Berlinale 2024 | Mati Diop’s Dahomey On Looted African Art Wins Golden Bear For Best Film

Diop's film chronicles the 2021 journey home of 26 royal treasures to Benin from the Quai Branly Museum in Paris. The artifacts were stolen in 1892 by French colonisers from the Dahomey kingdom. Diop received the award from the Kenyan-Mexican actor Lupita Nyong’o, who served as the Berlinale’s first Black jury president at this year’s festival.

by GRIOT - Published on 04/03/2024
A scene from Dahomey, Photo: © Les Films du Bal – Fanta Sy/Berlinale

The 67-minute documentary by the Franco-Senegalese director delves into the complex issues surrounding Europe’s return of plundered antiquities to Africa. It sheds light on the enduring impact of colonialism and contributes to the ongoing debate regarding the repatriation of stolen artifacts by Europe.

Diop said the prize “not only honors me but the entire visible and invisible community that the film represents. To rebuild we must first restitute, and what does restitution mean? To restitute is to do justice – we can either get rid of the past or we can take responsibility for it” she added, accepting the award. Diop’s words resonate with many activists, scholars, artists and cultural pratictioners who advocate that confronting the legacy of colonialism necessitates a full acknowledgment of its enduring scars.

Mati Diop with the Golden Bear for the best film of the Berlinale 2024. Photo: Martin Kraft, via wikipedia

Earlier on in the festival, during the press conference for Dahomey, Diop said: “The question of returning these looted goods has always been at the heart of what I do as a filmmaker.” She added: “I have been working on films like this for about 10 years now. The restitution of works of art in a tangible sense, handed back by France – it took me a very long to become fully aware of what it really signified. That’s one of the reasons why I am a filmmaker. I want to make it possible for people to understand these issues.”

When asked about what she would like to see from the French government in terms of the restitution of other African artefacts, Diop stated: “It’s quite clear that they were way too few compared with the 7,000 works that are still held captive in these museums. These 26 works are good but are not enough, and I certainly think that it is humiliating. I would say we need to think about more than just the way it was staged and all the governmental communication of this process.”
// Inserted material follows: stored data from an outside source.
Relaxed crystal structures

Na2Rh(OH)6 (P-1), relaxed in r2SCAN+rVV10:
{"group": "P-1", "cell": {"a": 4.732, "b": 5.353, "c": 5.709, "alpha": 62.59, "beta": 85.31, "gamma": 89.06}, "sites": [["Na", "2i", 0.1056, 0.3231, 0.3528], ["Rh", "1a", 0, 0, 0], ["O", "2i", 0.2298, 0.7093, 0.9341], ["O", "2i", 0.2388, 0.9519, 0.2842], ["O", "2i", 0.2575, 0.3067, 0.7363], ["H", "2i", 0.2871, 0.4355, 0.8105], ["H", "2i", 0.3998, 0.8332, 0.2837], ["H", "2i", 0.4155, 0.8006, 0.8678]]}

NaOsO3 (Pnma), relaxed in r2SCAN+rVV10:
{"group": "Pnma", "cell": {"a": 5.362, "b": 7.538, "c": 5.29}, "sites": [["Na", "4c", 0.0421, 0.25, 0.9899], ["Os", "4b", 0, 0, 0.5], ["O", "4c", 0.4861, 0.25, 0.0842], ["O", "8d", 0.2933, 0.0427, 0.7049]]}

Na2TcO3 (C2/m), relaxed in r2SCAN+rVV10:
{"group": "C2/m", "cell": {"a": 5.401, "b": 9.347, "c": 5.61, "beta": 109}, "sites": [["Tc", "4g", 0.5, 0.1672, 0], ["Na", "2a", 0, 0, 0], ["Na", "2d", 0.5, 0, 0.5], ["Na", "4h", 0.5, 0.342, 0.5], ["O", "8j", 0.7461, 0.1833, 0.7908], ["O", "4i", 0.7056, 0, 0.2101]]}

Na2TcO3 (C2/m), no spin, relaxed in r2SCAN+rVV10:
{"group": "C2/m", "cell": {"a": 5.402, "b": 8.663, "c": 5.704, "beta": 106.95}, "sites": [["Tc", "4g", 0.5, 0.1411, 0], ["Na", "2a", 0, 0, 0], ["Na", "2d", 0.5, 0, 0.5], ["Na", "4h", 0.5, 0.334, 0.5], ["O", "8j", 0.7468, 0.1841, 0.7999], ["O", "4i", 0.7303, 0, 0.2379]]}

NaLaTc2O6 (Pmc21), relaxed in r2SCAN+rVV10:
{"group": "Pmc2_1", "cell": {"a": 7.8, "b": 5.526, "c": 5.529}, "sites": [["Na", "2a", 0, 0.7402, 0.02], ["La", "2b", 0.5, 0.7537, 0.967], ["Tc", "4c", 0.238, 0.2514, -0.0056], ["O", "2a", 0, 0.8295, 0.4788], ["O", "2b", 0.5, 0.6815, 0.5038], ["O", "4c", 0.2189, 0.4632, 0.2811], ["O", "4c", 0.2966, 0.0274, 0.7177]]}

NaLaTc2O6 (Pmn21), relaxed in r2SCAN+rVV10:
{"group": "Pmn2_1", "cell": {"a": 7.791, "b": 5.521, "c": 5.495}, "sites": [["Na", "2a", 0, 0.7844, 0.995], ["La", "2a", 0, 0.2814, 0.5077], ["Tc", "4b", 0.2492, 0.7515, 0.5018], ["O", "2a", 0, 0.2342, 0.0743], ["O", "2a", 0, 0.7381, 0.4251], ["O", "4b", 0.2121, 0.037, 0.7143], ["O", "4b", 0.2107, 0.5374, 0.7902]]}

NaAcTc2O6 (Pmn21), relaxed in r2SCAN+rVV10:
{"group": "Pmn2_1", "cell": {"a": 7.86, "b": 5.558, "c": 5.573}, "sites": [["Na", "2a", 0, 0.7701, 0.997], ["Ac", "2a", 0, 0.2631, 0.5032], ["Tc", "4b", 0.2496, 0.7504, 0.5012], ["O", "2a", 0, 0.2419, 0.0513], ["O", "2a", 0, 0.7462, 0.4372], ["O", "4b", 0.2232, 0.0209, 0.7304], ["O", "4b", 0.2179, 0.5273, 0.7787]]}

NaMoO2 (P-1), relaxed in r2SCAN+rVV10:
{"group": "P-1", "cell": {"a": 5.753, "b": 5.857, "c": 5.976, "alpha": 75.42, "beta": 75.92, "gamma": 60.11}, "sites": [["Mo", "2i", 0.7848, 0.222, -0.0008], ["Mo", "2i", 0.2534, 0.2084, -0.0056], ["Na", "1b", 0, 0, 0.5], ["Na", "1f", 0.5, 0, 0.5], ["Na", "1g", 0, 0.5, 0.5], ["Na", "1h", 0.5, 0.5, 0.5], ["O", "2i", 0.3838, 0.3776, 0.1885], ["O", "2i", 0.8821, 0.3895, 0.2126], ["O", "2i", 0.3787, 0.863, 0.2367], ["O", "2i", 0.8741, 0.8839, 0.2541]]}

NaAcTc2O6 (Pmma), relaxed in r2SCAN+rVV10:
{"group": "Pmma", "cell": {"a": 5.582, "b": 7.854, "c": 5.614}, "sites": [["Na", "2e", 0.25, 0, 0.2385], ["Ac", "2f", 0.25, 0.5, 0.2484], ["Tc", "4k", 0.25, 0.2378, 0.7491], ["O", "2e", 0.25, 0, 0.6847], ["O", "2f", 0.25, 0.5, 0.7964], ["O", "4g", 0, 0.2286, 0], ["O", "4h", 0, 0.287, 0.5]]}

NaAcTc2O6 (R32), relaxed in r2SCAN+rVV10:
{"group": "R32", "cell": {"a": 5.582, "c": 13.545}, "sites": [["Na", "3a", 0, 0, 0], ["Ac", "3b", 0, 0, 0.5], ["Tc", "6c", 0, 0, 0.2503], ["O", "9d", 0.4419, 0, 0], ["O", "9e", 0.5461, 0, 0.5]]}

NaAcTc2O6 (Cmcm), relaxed in r2SCAN+rVV10:
{"group": "Cmcm", "cell": {"a": 7.833, "b": 7.888, "c": 7.938}, "sites": [["Na", "4c", 0, 0.0054, 0.25], ["Ac", "4c", 0, 0.505, 0.25], ["Tc", "8d", 0.25, 0.25, 0], ["O", "8e", 0.2847, 0, 0], ["O", "8f", 0, 0.2311, 0.5406], ["O", "8g", 0.211, 0.2419, 0.25]]}

Relaxed structures: La2O3

One point defect at a time was put into La2O3: O interstitial; H interstitial; Li interstitial. The perfect cell has 30 atoms. Its lattice was held, and the atoms relaxed.

A neutral O interstitial in La2O3 (P-3m1), 30-atom cell, relaxed in r2SCAN:
{"group": "C2/m", "cell": {"a": 6.817, "b": 11.806, "c": 12.25, "beta": 90.0}, "sites": [["La", "4i", 0.1609, 0.5, 0.6191], ["La", "4i", 0.1672, 0.5, 0.1285], ["La", "8j", 0.1602, 0.1655, 0.6191], ["La", "8j", 0.1826, 0.1724, 0.1307], ["O", "2c", 0, 0, 0.5], ["O", "4g", 0, 0.3312, 0], ["O", "4h", 0, 0.3329, 0.5], ["O", "4i", 0.0898, 0, 0.0316], ["O", "4i", 0.1553, 0.5, 0.8141], ["O", "4i", 0.1712, 0.5, 0.3294], ["O", "8j", 0.1543, 0.162, 0.8188], ["O", "8j", 0.1741, 0.1689, 0.3277]]}

A neutral O interstitial in La2O3 (P-3m1), 30-atom cell, relaxed in PBEsol:
{"group": "C2/m", "cell": {"a": 6.766, "b": 11.718, "c": 12.08, "beta": 90.0}, "sites": [["La", "4i", 0.1613, 0.5, 0.6185], ["La", "4i", 0.1669, 0.5, 0.1284], ["La", "8j", 0.1604, 0.1655, 0.6184], ["La", "8j", 0.1823, 0.1726, 0.1307], ["O", "2c", 0, 0, 0.5], ["O", "4g", 0, 0.3312, 0], ["O", "4h", 0, 0.3331, 0.5], ["O", "4i", 0.0896, 0, 0.0324], ["O", "4i", 0.1561, 0.5, 0.8143], ["O", "4i", 0.1707, 0.5, 0.3294], ["O", "8j", 0.1544, 0.1619, 0.8183], ["O", "8j", 0.174, 0.1689, 0.3282]]}

A neutral H interstitial in La2O3 (P-3m1), 30-atom cell, relaxed in r2SCAN:
{"group": "P31m", "cell": {"a": 6.817, "c": 12.25}, "sites": [["H", "1a", 0, 0, 0.0726], ["La", "3c", 0, 0.3348, 0.6234], ["La", "3c", 0, 0.3613, 0.129], ["La", "3c", 0, 0.6593, 0.8759], ["La", "3c", 0, 0.671, 0.3785], ["O", "1a", 0, 0, 0.4997], ["O", "1a", 0, 0, 0.9941], ["O", "2b", "1/3", "2/3", 0.0038], ["O", "2b", "1/3", "2/3", 0.5049], ["O", "3c", 0, 0.3284, 0.8259], ["O", "3c", 0, 0.3392, 0.3266], ["O", "3c", 0, 0.6662, 0.6792], ["O", "3c", 0, 0.6935, 0.1746]]}

A neutral H interstitial in La2O3 (P-3m1), 30-atom cell, relaxed in PBEsol:
{"group": "P31m", "cell": {"a": 6.766, "c": 12.08}, "sites": [["H", "1a", 0, 0, 0.075], ["La", "3c", 0, 0.3352, 0.623], ["La", "3c", 0, 0.3617, 0.1285], ["La", "3c", 0, 0.6598, 0.8763], ["La", "3c", 0, 0.6712, 0.3788], ["O", "1a", 0, 0, 0.4991], ["O", "1a", 0, 0, 0.994], ["O", "2b", "1/3", "2/3", 0.0039], ["O", "2b", "1/3", "2/3", 0.5049], ["O", "3c", 0, 0.3288, 0.8256], ["O", "3c", 0, 0.3394, 0.3262], ["O", "3c", 0, 0.6667, 0.6791], ["O", "3c", 0, 0.6938, 0.1747]]}

A neutral Li interstitial in La2O3 (P-3m1), 30-atom cell, spin-polarized, relaxed in r2SCAN:
{"group": "P31m", "cell": {"a": 6.817, "c": 12.25}, "sites": [["La", "3c", 0, 0.3422, 0.6242], ["La", "3c", 0, 0.3862, 0.1276], ["La", "3c", 0, 0.6771, 0.3783], ["La", "3c", 0, 0.6789, 0.8771], ["Li", "1a", 0, 0, 0.1339], ["O", "1a", 0, 0, 0.4911], ["O", "1a", 0, 0, 0.98], ["O", "2b", "1/3", "2/3", 0.0114], ["O", "2b", "1/3", "2/3", 0.5088], ["O", "3c", 0, 0.343, 0.8246], ["O", "3c", 0, 0.3478, 0.3272], ["O", "3c", 0, 0.6759, 0.6786], ["O", "3c", 0, 0.7225, 0.173]]}

A neutral Li interstitial in La2O3 (P-3m1), 30-atom cell, spin-polarized, relaxed in PBEsol:
{"group": "P31m", "cell": {"a": 6.766, "c": 12.08}, "sites": [["La", "3c", 0, 0.3422, 0.6238], ["La", "3c", 0, 0.3857, 0.1268], ["La", "3c", 0, 0.6768, 0.3787], ["La", "3c", 0, 0.6789, 0.8774], ["Li", "1a", 0, 0, 0.1371], ["O", "1a", 0, 0, 0.491], ["O", "1a", 0, 0, 0.9801], ["O", "2b", "1/3", "2/3", 0.0113], ["O", "2b", "1/3", "2/3", 0.5086], ["O", "3c", 0, 0.3428, 0.8245], ["O", "3c", 0, 0.347, 0.3265], ["O", "3c", 0, 0.6757, 0.6785], ["O", "3c", 0, 0.7204, 0.1735]]}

A scene from Dahomey, Photo: © Les Films du Bal – Fanta Sy/Berlinale

Diop added: “France has exploited this place for centuries. You need to do more. You need to go further. You need to breathe new life into this question, and that is what I was trying to do in this film. We need to think of restitution in a broad sense.”

Calls for a Ceasefire in Gaza

In a politically charged ceremony, Diop and many other prize winners and jury members called for a ceasefire in Gaza. The directors of No Other Land, Basel Adra and Yuval Abraham used their acceptance speech for winning the Berlinale Documentary award to address the inequality between Israelis and Palestinians. “I’m here celebrating the award, but it’s also very hard for me to celebrate when there are tens of thousands of my people being slaughtered and massacred by Israel in Gaza,” Adra said. His co-director, Israeli journalist Yuval Abraham added: “I am Israeli, Basel is Palestinian. And in two days we will go back to a land where we are not equal… This situation of apartheid between us, this inequality has to end.” No Other Land portrays the devastation inflicted upon the West Bank’s Masafer Yatta by Israeli authorities and the unlikely alliance that blossoms between Palestinian activist Basel Adra and Israeli journalist Yuval Abraham.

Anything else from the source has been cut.